Presidential Traverse, near Eisenhower

During this marathon session of photographic goodness, I couldn’t help noticing something about my year. There were a LOT more mountain scenes than in past years. My memories of those moments don’t include aching knee-muscles (impossible to photograph) or the pounding heat on Chocorua. But they instead evoke moments of peace, majesty, and a bigger and more lovely world. I’ve recently begun hiking a lot with an old friend who is the same kind of crazy I am about hiking mountains. On grim, cold days we sometimes text each other pictures of where we wish we were. With his not-so-great example, I was recently talked into doing my first ever winter hike, which required a massive re-kitting for appropriate gear. (OK, by talked into, I mean I said “Hey, want to go hiking on Wednesday?” and he said, “Sure!”.)

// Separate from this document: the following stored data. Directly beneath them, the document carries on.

First-principles data

Compound; Space group; System; Theory; Result; lab value
ZrWSi4; F222; -; DFT-PBEsol; "lattice parameter a 4.806 angstrom; unit-cell edge length b 8.441 angstrom; c-axis length 8.672 angstrom; ρ 7.314 g/cm³; average nearest-neighbor distance 2.551 angstrom; mean bond length at the Zr site for 14-fold coordination 2.874 angstrom"; -
Zn4SO3; P-43m; F-on-O substitution (F_O), 1 in 12; DFT-PBE; "lattice parameter a 4.851 angstrom; average bond length at the dopant site (4 nearest neighbors) 2.293 angstrom; relative change in mean atomic volume 2.091 %"; -
HfZrN2; P4/mmm; -; DFT-PBE; "lattice parameter a 3.231 angstrom; c-axis length 4.566 angstrom; ρ 10.37 g/cm³; average nearest-neighbor distance 2.283 angstrom; minimum atomic pair distance r_min 2.283 angstrom"; -
chalcopyrite AgAlS2; I-42d; -; DFT (r2SCAN); "lattice parameter a 5.724 angstrom; c-axis length 10.34 angstrom"; a = 5.707, c = 10.28 Å (chalcopyrite, 298 K)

Mo5W4Ta [P4/mmm] / r²SCAN / interband ε2 (0.5 eV): 37 / interband ε2 (0.75 eV): 30 / interband ε2 (1 eV): 34 / interband ε2 (1.25 eV): 34 / interband ε2 (1.5 eV): 32 / interband ε2 (2 eV): 24
Ti10Sb6P [P-31m] / r²SCAN / interband ε2 (0.5 eV): 66 / interband ε2 (0.75 eV): 47 / interband ε2 (1 eV): 46 / interband ε2 (1.25 eV): 32 / interband ε2 (1.5 eV): 22 / interband ε2 (2 eV): 15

DFT results

Within r2SCAN, hexagonal Sr₃ZnMg₃Si₂ (space group No. 189) (lattice fixed to that of Sr₃ZnAl₃Si₂) is found to have an average distance from each atom to its closest neighbor of 2.891 Å and an average Mg-site bond length (12 nearest neighbors) of 3.194 Å.
Within PET-OMat-S+D3(BJ) (machine-learned potential), cubic caesium potassium antimonide is found to have a mean atomic volume of 39.3 Å³ per atom.
monoclinic ordered Sn₀.₁Si₀.₃Ge₀.₆ (space group No. 8) was studied in PBEsol, where its mean atomic volume equals 22.9 Å³ per atom.
rhombohedral Sr₃Ca₃SnS₈ (space group No. 166) (-3% strain applied along the [112̄0] axis) was studied in PBEsol (remark: doubtful), where its average electronic part of the relative permittivity equals 5.162 and its zero-frequency electronic refractive index (directional average) equals 2.272.
trigonal ScAl₅N₆ (space group No. 156) (-3% isotropic strain within the (0001) plane) was studied in r2SCAN, where its length of lattice vector a equals 3.067 Å, its unit-cell parameter c equals 15.56 Å, its mass density equals 3.457 g/cm3, its average distance from each atom to its closest neighbor equals 1.883 Å, its minimum first-shell distance around Al equals 1.873 Å and its distance from aluminum to the furthest atom in its first coordination sphere equals 1.893 Å.
Within HSE06, cubic BaTaO₃ (space group No. 221) is found to have a calculated VBM–CBM gap of 0.00 eV.
orthorhombic Mo₅Pt (space group No. 65) was studied in AM05, where its DOS near E_F (about ±0.2 eV) equals 0.973 states/eV per atom.
trigonal MgCd₅S₂Te₄ (space group No. 156) (pressure: 1.5 GPa) was studied in LDA (remark: doubtful: the gap is so narrow that the bands may be crossed or inverted), where its calculated VBM–CBM gap equals 0.12 eV.
rhombohedral KBe₂BO₃F₂ (space group No. 155) (-2.25% biaxial strain parallel to (101̄0), zero out-of-plane strain) was studied in MN12-SX, where its calculated smallest valence-to-conduction band gap at the same k-point equals 7.883 eV. When unstrained KBe2BO3F2 (R32) is measured, the optical gap is 8.43 eV (UV absorption edge).
Within N12, HfAlSi (space group P3212) is found to have a DOS near E_F (about ±0.2 eV) of 0.760 states/eV per atom.
Within PBEsol, monoclinic ordered Ba₀.₁₂₅Sr₀.₈₇₅Si₂ (space group No. 6) is found to have a speed of sound (longitudinal, polycrystalline) of 4.548 km s⁻¹, a polycrystalline transverse sound velocity of 2.631 km s⁻¹ and a θ_D from the mean sound velocity of 297.2 K.
monoclinic CuCl₃ (space group No. 12) (-3.6% strain along [001], no Poisson relaxation) was studied in EV93, where its net magnetic moment μ equals 0.00 μB/atom.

crystal, method, remark, result
"cuprite Cu₂O (110) with an orthorhombic BaMgF₄ (010) overlayer, coincidence cell 2", r2SCAN+rVV10, -, W_sep 0.690 J m-2; minimum distance across the interface d_min 1.94 Å; interface dipole barrier -0.454 eV
tetragonal CsAgO (101) with a body-centered cubic Ta (110) overlayer, r2SCAN+rVV10, this method failed a lab check: work of separation, W_sep 2.17 J m-2
Fm-3m SrS(100) on P4/nmm BaHfN2(001), r2SCAN+rVV10, -, W_sep 1.08 J m-2; minimum distance across the interface d_min 2.94 Å; interface dipole barrier 1.70 eV
hexagonal InN (0001)A with a Mn5Si3-type Ti₅Si₃ (0001) overlayer, r2SCAN+rVV10, this method failed a lab check: work of separation, W_sep 4.22 J m-2
Fm-3m K2Pt(110) on Ia-3 Y2O3(110), r2SCAN+rVV10, -, W_sep 1.01 J m-2; minimum distance across the interface d_min 2.57 Å; interface dipole barrier -0.217 eV
fcc Cu (111) with a cubic TmAu (111) overlayer, r2SCAN+rVV10, -, W_sep 2.64 J m-2; minimum distance across the interface d_min 2.58 Å; contact potential Vc -1.27 eV
cubic CrN (100) with a hexagonal MoC (101̄0) overlayer, r2SCAN+rVV10, this method failed a lab check: work of separation, W_sep 3.26 J m-2
hexagonal MoSe₂ (0001) with a cubic Mg₂Si (111) overlayer, r2SCAN+rVV10, -, W_sep 0.489 J m-2; minimum distance across the interface d_min 2.76 Å; interface dipole barrier -1.15 eV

First-principles data

| formula | symmetry | system | method | remark | classical capture barrier from the configuration-coordinate curves (hole capture at charge -1) [eV] | Marcus capture barrier (hole capture at charge -1) [eV] |
|---|---|---|---|---|---|---|
| monoclinic hafnia | P2₁/c, no. 14 | nitrogen replacing oxygen (NO), 4-coordinate O site, mean O–Hf bond length 2.20 Å, spin-only moments 1 μB (charge 0) and 0 μB (charge -1), charge 0 in a higher-lying local minimum | HISS | one charge is never the lowest (negative U); the host also self-traps holes; such barriers missed their lab check, and real ones can be far lower | 0.18 | 0.10 |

New pants, new gaiters, new boots, new microspikes.

It was a beautifully soul-clearing hike, starting in the dark of the morning before dawn. We climbed to beat the weather, due in at some uncertain time of the afternoon (the forecasts were wildly inconsistent). The skies at times darkened ominously and scarves of white clouds wrapped themselves tightly around the necks of Lafayette and Lincoln, across the valley. But there were glorious moments, too. A perfect boulder, covered in pebbly ice. A southern exposure with bright moss shining through the white snow. The expanse of Lonesome Lake perfect below us. The sound of bitter winds whipping above our heads, with short summit-pines protecting us from the greatest heat-stealing wrath of winter’s icy breath.

The ice was fascinating
The moss was shockingly vibrant amid all the monochrome of snow and sky

As Boston braces for our first real snow of the winter on Monday, the experienced yankee might feel a mild claustrophobia setting in, as the world begins its process of shrinking to the size of the shoveled path. But perhaps this year will be different. Perhaps this year, I’ll be able to brave snow and ice, and meet my mountains again before spring.

So little colored, so much yet to hike!